**WHAT THE TASK REQUIRES**
Take the lines below between the one holding "24.8 Å³/atom | - |" and the one holding "32.17 cm⁻¹ | - |", inclusive, and copy them exactly. Add nothing.
[Opening DATA TO USE section]
r2SCAN+rVV10 with HSE06 band edges predicts that a Ba-on-W substitution (Ba$_\text{W}$) in 2H-tungsten(IV) selenide (Δμ$_i$ = 0 for all elements, relative to the elemental phases) (remark: not checked against measurements) has a formation energy with Fermi level in mid gap of 4.46 eV and a most stable charge with Fermi level in mid gap of -1 e. r2SCAN+rVV10 with HSE06 band edges predicts that interstitial Pd in α-SnO [P4/nmm] (with the pure elements as reservoirs) (remark: an unsure finite-size correction; a lower state may be missing; not checked against measurements) has a formation energy with Fermi level in mid gap of 1.36 eV and a most stable charge with Fermi level in mid gap of 0.00 e. HSE06 hybrid DFT gives a Na-on-Li substitution (Na$_\text{Li}$) in ferroelectric lithium metatantalate [#161] (Δμ$_i$ = 0 for all elements, relative to the elemental phases) (remark: not checked against measurements) a formation energy with Fermi level in mid gap of 0.82 eV, a most stable charge with Fermi level in mid gap of 0.00 e and a formation energy with Fermi level at valence band top (charge 0) of 0.82 eV. HSE06 hybrid DFT predicts that Fe at an interstitial site (Fe$_\text{i}$) in GaAl$_7$N$_8$ [#8] (ordered compound, μ$_i$ set to the pure elements) (remark: a lower state may be missing; a hybrid suits this metal reservoir poorly; not checked against measurements) has a formation energy with Fermi level in mid gap of 5.13 eV, a most stable charge with Fermi level in mid gap of 1 e, a formation energy with Fermi level at valence band top (charge +3) of 0.32 eV, a formation energy with Fermi level at valence band top (charge +2) of 0.56 eV, a formation energy with Fermi level at valence band top (charge +1) of 2.51 eV and a formation energy with Fermi level at valence band top (charge 0) of 6.50 eV. r2SCAN+rVV10 with HSE06 band edges predicts that a Mo-on-Ge substitution (Mo$_\text{Ge}$) in cristobalite-like germanium(IV) selenide [#122] (Δμ$_i$ = 0 for all elements, relative to the elemental phases) (remark: not checked against measurements) has a formation energy with Fermi level in mid gap of 0.77 eV and a most stable charge with Fermi level in mid gap of 0.00 e. rev-vdW-DF2 with HSE06 band edges predicts that Fe at an interstitial site (Fe$_\text{i}$) in 3R-moly disulfide (Δμ$_i$ = 0 for all elements, relative to the elemental phases) (remark: a lower state may be missing; not checked against measurements) has a formation energy with Fermi level in mid gap of 1.60 eV and a most stable charge with Fermi level in mid gap of 1 e. HSE06 hybrid DFT predicts that Al at an interstitial site (Al$_\text{i}$) in h-boron nitride [#194] (Δμ$_i$ = 0 for all elements, relative to the elemental phases) (remark: a lower state may be missing; not checked against measurements) has a formation energy with Fermi level in mid gap of 5.27 eV, a most stable charge with Fermi level in mid gap of 1 e, a formation energy with Fermi level at valence band top (charge +3) of -0.80 eV, a formation energy with Fermi level at valence band top (charge +1) of 2.51 eV, a formation energy with Fermi level at valence band top (charge 0) of 6.66 eV and a formation energy with Fermi level at valence band top (charge -1) of 11.14 eV. HSE06 hybrid DFT gives an Ag-on-Zr substitution (Ag$_\text{Zr}$) in monoclinic zirconium(IV) oxide (Δμ$_i$ = 0 for all elements, relative to the elemental phases) (remark: a hybrid suits this metal reservoir poorly; not checked against measurements) a formation energy with Fermi level in mid gap of 11.62 eV, a most stable charge with Fermi level in mid gap of -2 e, a formation energy with Fermi level at valence band top (charge +1) of 13.33 eV, a formation energy with Fermi level at valence band top (charge 0) of 14.02 eV, a formation energy with Fermi level at valence band top (charge -1) of 14.82 eV and a formation energy with Fermi level at valence band top (charge -2) of 16.89 eV. r2SCAN with HSE06 band edges gives a Ta-on-Ga substitution (Ta$_\text{Ga}$) in β-gallium sesquioxide [#12] (4i Wyckoff site, 6 O neighbours, mean distance 2.00 Å, chemical potentials set to the elemental phases) (remark: a lower state may be missing; not checked against measurements) a formation energy with Fermi level in mid gap of -3.75 eV and a most stable charge with Fermi level in mid gap of 2 e. r2SCAN with HSE06 band edges predicts that Mn on Zn's site in wurtzite ZnO [P63mc] (with the pure elements as reservoirs) (remark: not checked against measurements) has a formation energy with Fermi level in mid gap of -0.73 eV and a most stable charge with Fermi level in mid gap of 1 e. r2SCAN with HSE06 band edges gives Mn at an interstitial site (Mn$_\text{i}$) in anatase titanium(IV) oxide [#141] (Δμ$_i$ = 0 for all elements, relative to the elemental phases) (remark: a lower state may be missing; not checked against measurements) a formation energy with Fermi level in mid gap of -4.10 eV and a most stable charge with Fermi level in mid gap of 3 e. r2SCAN with HSE06 band edges predicts that a C-on-Zr substitution (C$_\text{Zr}$) in HfZrO$_4$ (hafnium zirconate) [#4] (ordered compound, μ$_i$ set to the pure elements) (remark: not checked against measurements) has a formation energy with Fermi level in mid gap of 9.27 eV and a most stable charge with Fermi level in mid gap of 0.00 e. rev-vdW-DF2 with HSE06 band edges gives a Pd-on-La substitution (Pd$_\text{La}$) in A-lanthanum sesquioxide (Δμ$_i$ = 0 for all elements, relative to the elemental phases) (remark: not checked against measurements) a formation energy with Fermi level in mid gap of 7.65 eV and a most stable charge with Fermi level in mid gap of -1 e. r2SCAN with HSE06 band edges predicts that a Si-on-Al substitution (Si$_\text{Al}$) in YAl$_3$N$_4$ [#8] (ordered-alloy cell, site 2a, N coordination number 4, mean distance to these N atoms 1.96 Å, with elemental reference states as the atomic chemical potentials) (remark: not checked against measurements) has a formation energy with Fermi level in mid gap of 0.33 eV and a most stable charge with Fermi level in mid gap of 1 e. HSE06 hybrid DFT gives Fe on Al's site in ScAl7N8 [Cm] (an ordered alloy, on the 2a site with 4 N neighbours at a mean 1.91 Å, with the pure elements as reservoirs) (remark: a hybrid suits this metal reservoir poorly; not checked against measurements) a formation energy with Fermi level in mid gap of 2.81 eV, a most stable charge with Fermi level in mid gap of 0.00 e, a formation energy with Fermi level at valence band top (charge +2) of 2.21 eV, a formation energy with Fermi level at valence band top (charge +1) of 2.24 eV, a formation energy with Fermi level at valence band top (charge 0) of 2.81 eV and a formation energy with Fermi level at valence band top (charge -1) of 6.00 eV. r2SCAN with HSE06 band edges gives As at an interstitial site (As$_\text{i}$) in cubic strontium titanium trioxide (Δμ$_i$ = 0 for all elements, relative to the elemental phases) (remark: a lower state may be missing; not checked against measurements) a formation energy with Fermi level in mid gap of 3.28 eV and a most stable charge with Fermi level in mid gap of 3 e. rev-vdW-DF2 with HSE06 band edges gives a Sr-on-Si substitution (Sr$_\text{Si}$) in GeSi$_3$ [#115] (ordered alloy, 2g site coordinated by 2 Si and 2 Ge (mean distance 2.38 Å), elemental reservoirs) (remark: not converged with the cell's size; not checked against measurements) a formation energy with Fermi level in mid gap of 2.50 eV and a most stable charge with Fermi level in mid gap of 0.00 e. rev-vdW-DF2 with HSE06 band edges gives a Bi-on-Hf substitution (Bi$_\text{Hf}$) in t-hafnium(IV) oxide (Δμ$_i$ = 0 for all elements, relative to the elemental phases) (remark: not checked against measurements) a formation energy with Fermi level in mid gap of 7.32 eV and a most stable charge with Fermi level in mid gap of -1 e. rev-vdW-DF2 with HSE06 band edges predicts that Ru at an interstitial site (Ru$_\text{i}$) in α-aluminium trifluoride (Δμ$_i$ = 0 for all elements, relative to the elemental phases) (remark: a lower state may be missing; not checked against measurements) has a formation energy with Fermi level in mid gap of 7.32 eV and a most stable charge with Fermi level in mid gap of 1 e. rev-vdW-DF2 with HSE06 band edges gives Ti at an interstitial site (Ti$_\text{i}$) in ZnInGaO$_4$ (IGZO) [#160] (Δμ$_i$ = 0 for all elements, relative to the elemental phases) (remark: a lower state may be missing; an unsure finite-size correction; the guest may have taken a host atom's site; not checked against measurements) a formation energy with Fermi level in mid gap of -4.67 eV and a most stable charge with Fermi level in mid gap of 4 e. r2SCAN with HSE06 band edges gives a Ga-on-Y substitution (Ga$_\text{Y}$) in cubic yttrium sesquioxide [#206] (8a site, 6-fold coordinated by O, average neighbour distance 2.28 Å, with elemental reservoirs) (remark: not checked against measurements) a formation energy with Fermi level in mid gap of 5.71 eV and a most stable charge with Fermi level in mid gap of 0.00 e. rev-vdW-DF2 with HSE06 band edges gives N on O's site in tetragonal BaTiO3 [P4mm] (on the 2c site with 2 Ti neighbours at a mean 1.99 Å, with the pure elements as reservoirs) (remark: the perfect host is probably unstable at 0 K; not checked against measurements) a formation energy with Fermi level in mid gap of 4.82 eV and a most stable charge with Fermi level in mid gap of -1 e. r2SCAN with HSE06 band edges gives Cl on O's site in Dy2O3 [Ia-3] (with the pure elements as reservoirs) (remark: the guest's 4f shell is frozen; not checked against measurements) a formation energy with Fermi level in mid gap of 2.59 eV and a most stable charge with Fermi level in mid gap of 1 e. HSE06 hybrid DFT gives F on N's site in wurtzite InN [P63mc] (with the pure elements as reservoirs) (remark: an unsure finite-size correction; not checked against measurements) a formation energy with Fermi level in mid gap of -4.68 eV, a most stable charge with Fermi level in mid gap of 2 e and a formation energy with Fermi level at valence band top (charge +2) of -5.36 eV. HSE06 hybrid DFT predicts that H at an interstitial site (H$_\text{i}$) in zinc-blende aluminum monophosphide [#216] (Δμ$_i$ = 0 for all elements, relative to the elemental phases) (remark: not checked against measurements) has a formation energy with Fermi level in mid gap of 1.26 eV, a most stable charge with Fermi level in mid gap of 1 e, a formation energy with Fermi level at valence band top (charge +1) of 0.12 eV and a formation energy with Fermi level at valence band top (charge -1) of 2.85 eV. r2SCAN with HSE06 band edges gives a vanadium-on-C substitution in 3C-carborundum [#216] (Δμ$_i$ = 0 for all elements, relative to the elemental phases) (remark: not checked against measurements) a formation energy with Fermi level in mid gap of 5.96 eV and a most stable charge with Fermi level in mid gap of 2 e. HSE06 hybrid DFT predicts that a Si-on-O substitution (Si$_\text{O}$) in YAG (yttrium aluminium garnet) [#230] (Δμ$_i$ = 0 for all elements, relative to the elemental phases) (remark: not checked against measurements) has a formation energy with Fermi level in mid gap of 7.51 eV, a most stable charge with Fermi level in mid gap of 4 e, a formation energy with Fermi level at valence band top (charge +4) of -5.08 eV, a formation energy with Fermi level at valence band top (charge +2) of 2.52 eV, a formation energy with Fermi level at valence band top (charge 0) of 11.52 eV and a formation energy with Fermi level at valence band top (charge -2) of 22.01 eV. r2SCAN with HSE06 band edges gives Cr at an interstitial site (Cr$_\text{i}$) in ceria (ceric oxide) (Δμ$_i$ = 0 for all elements, relative to the elemental phases) (remark: a lower state may be missing; not checked against measurements) a formation energy with Fermi level in mid gap of -0.86 eV and a most stable charge with Fermi level in mid gap of 3 e. rev-vdW-DF2 with HSE06 band edges predicts that Pt at an interstitial site (Pt$_\text{i}$) in ZB indium monoarsenide (Δμ$_i$ = 0 for all elements, relative to the elemental phases) (remark: a lower state may be missing; not checked against measurements) has a formation energy with Fermi level in mid gap of 1.37 eV and a most stable charge with Fermi level in mid gap of 1 e. rev-vdW-DF2 with HSE06 band edges predicts that a La-on-Ga substitution (La$_\text{Ga}$) in zinc-blende gallium(III) antimonide [#216] (Δμ$_i$ = 0 for all elements, relative to the elemental phases) (remark: an unsure finite-size correction; not converged with the cell's size; not checked against measurements) has a formation energy with Fermi level in mid gap of -0.12 eV and a most stable charge with Fermi level in mid gap of 0.00 e. HSE06 hybrid DFT predicts that O on As's site in zinc-blende AlAs [F-43m] (with the pure elements as reservoirs) (remark: not checked against measurements) has a formation energy with Fermi level in mid gap of -1.21 eV, a most stable charge with Fermi level in mid gap of 1 e, a formation energy with Fermi level at valence band top (charge +1) of -2.26 eV, a formation energy with Fermi level at valence band top (charge 0) of -0.86 eV and a formation energy with Fermi level at valence band top (charge -1) of 0.55 eV. r2SCAN with HSE06 band edges gives Cu at an interstitial site (Cu$_\text{i}$) in B$_4$C (tetraboron carbide) [#8] (Δμ$_i$ = 0 for all elements, relative to the elemental phases) (remark: a lower state may be missing; not checked against measurements) a formation energy with Fermi level in mid gap of 3.64 eV and a most stable charge with Fermi level in mid gap of 1 e.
Computed values

## perovskite MgGeO3 in Pnma, (100) surface, 5.1 Å film
DFT (PBEsol) results
electron affinity (EA): 4.04 eV

## MgAg3 in I4/mmm
DFT (PBEsol) results
D(E) averaged from about 0.4 eV below to about 0.4 eV above E_F: 0.285 states/eV per atom

## rock-salt HfN in Fm-3m, (001) surface, 9.0 Å film
DFT (PBE) results
D(E) averaged from about 0.2 eV below to about 0.2 eV above E_F: 0.445 states/eV per atom

## Li2TaNbO6 in R3, neutral Li vacancy (site 1 of 2), 40-atom cell, from the pure elements
BLYP results
remark: doubtful: it includes the strain energy of another functional's geometry
E_form: 5.23 eV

Simulation summary

| formula | symmetry | case | functional | remark | result | observed |
|---|---|---|---|---|---|---|
| C1 Se1 Ta2 Te1 | #8 | - | LDA | - | density of states within about 0.4 eV of the Fermi level 0.210 states/eV per atom | - |
| Ca6SnPbNF | F-43m | - | LDA | - | volume 22.0 Å³/atom | - |
| Pb3 S1 Se3 Zn1 | #38 | - | r2SCAN | - | electron effective mass 0.25 m_e | - |
| Hf1 Ni1 Si3 Ta1 | #38 | - | PBEsol | - | calculated band gap 0.00 eV | - |
| TaMnIrAl | F-43m | -0.75% uniaxial strain along [111] | LAK | - | volume 14.3 Å³/atom | - |
| N1 Nb2 Ta1 | #65 | - | HSE06 | - | calculated band gap 0.00 eV | - |
| Ba2 F2 O1 Se2 Zn2 | #139 | - | PBEsol | - | formation energy -2.16 eV/atom | - |
| zinc-blende ZnSe | #216 | at 0.5 GPa | LDA | doubtful | static dielectric constant 10.0 | ZnSe (F-43m) at ambient pressure: static permittivity 9.1 (unclamped) |
| Cu1 Fe1 Ni2 | #123 | - | r2SCAN+rVV10 | - | calculated band gap 0.00 eV | - |
| Al1 O2 S1 Y1 | #99 | on the lattice of BiAlO2S | LDA | - | calculated smallest direct gap 2.942 eV | - |
| Hf3MnO | Pm-3m | - | r2SCAN | - | density 11.96 g/cm³; mean distance to the nearest neighbour 2.373 Å; lattice constant a 4.383 Å; mean distance from the Hf site to its 2 nearest neighbours 2.191 Å | - |
| Cd1 Mg1 S1 Se1 | #156 | at 2 GPa | r2SCAN | - | volume 24.8 Å³/atom | - |
| Hf3Cu | P4/mmm | - | LDA | - | lowest optical phonon at the zone centre (negative if imaginary) 80.39 cm⁻¹ | - |
| Li1 Ni1 Pb1 Sc1 | #216 | - | rVV10 | - | formation energy -0.37 eV/atom | - |
| L12 FePt3 | Pm-3m | +1.6% biaxial strain in the (001) plane | PET-OMat-S (machine-learned potential) | not the ground state | volume 15.1 Å³/atom | unstrained FePt3 (Pm-3m): volume 14.42 Å³/atom (diffraction) |
| Sc3As2S | P-3m1 | +2.4% biaxial strain in the (0001) plane | LDA | without LO-TO splitting | highest zone-center phonon 301 cm-1 | - |
| Al1 Ir1 Li1 Ta1 | #216 | - | RPA@r2SCAN | - | formation energy -0.70 eV/atom | - |
| Bi1 Cl6 Tl1 | #149 | - | SevenNet-0+D3(BJ) (machine-learned potential) | - | lowest optical phonon at the zone centre (negative if imaginary) 32.17 cm⁻¹ | - |
| As1 Ge1 V6 | #200 | - | PBEsol | - | density 7.301 g/cm³; mean distance to the nearest neighbour 2.387 Å; lattice constant a 4.689 Å; mean distance from the As site to its 12 nearest neighbours 2.613 Å | - |
| Zn2CdHgS4 | P-42m | - | Stillinger-Weber (force field) | - | bulk modulus 76 GPa | - |
| Ta2Pt3 | I4/mmm | - | PBEsol | - | density 19.37 g/cm³; mean distance to the nearest neighbour 2.715 Å; lattice constant a 3.392 Å; lattice constant c 14.11 Å; mean distance from the Ta site to its 14 nearest neighbours 2.968 Å | - |
| Zr3SSe5 | P31m | - | rev-vdW-DF2 | - | calculated band gap 0.31 eV | - |
| LaTiN2 | P4/mmm | on the lattice of LaMoN2 | LDA | - | density of states within about 0.2 eV of the Fermi level 0.509 states/eV per atom; mean Fermi velocity 2.764 10⁵ m/s | - |
| MgZn2Te3 | Cmc21 | - | HSE06 | - | calculated band gap 2.50 eV | - |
[Closing DATA TO USE section]
**RESULT OF THIS TASK**
| Cd1 Mg1 S1 Se1 | #156 | at 2 GPa | r2SCAN | - | volume 24.8 Å³/atom | - |
| Hf3Cu | P4/mmm | - | LDA | - | lowest optical phonon at the zone centre (negative if imaginary) 80.39 cm⁻¹ | - |
| Li1 Ni1 Pb1 Sc1 | #216 | - | rVV10 | - | formation energy -0.37 eV/atom | - |
| L12 FePt3 | Pm-3m | +1.6% biaxial strain in the (001) plane | PET-OMat-S (machine-learned potential) | not the ground state | volume 15.1 Å³/atom | unstrained FePt3 (Pm-3m): volume 14.42 Å³/atom (diffraction) |
| Sc3As2S | P-3m1 | +2.4% biaxial strain in the (0001) plane | LDA | without LO-TO splitting | highest zone-center phonon 301 cm-1 | - |
| Al1 Ir1 Li1 Ta1 | #216 | - | RPA@r2SCAN | - | formation energy -0.70 eV/atom | - |
| Bi1 Cl6 Tl1 | #149 | - | SevenNet-0+D3(BJ) (machine-learned potential) | - | lowest optical phonon at the zone centre (negative if imaginary) 32.17 cm⁻¹ | - |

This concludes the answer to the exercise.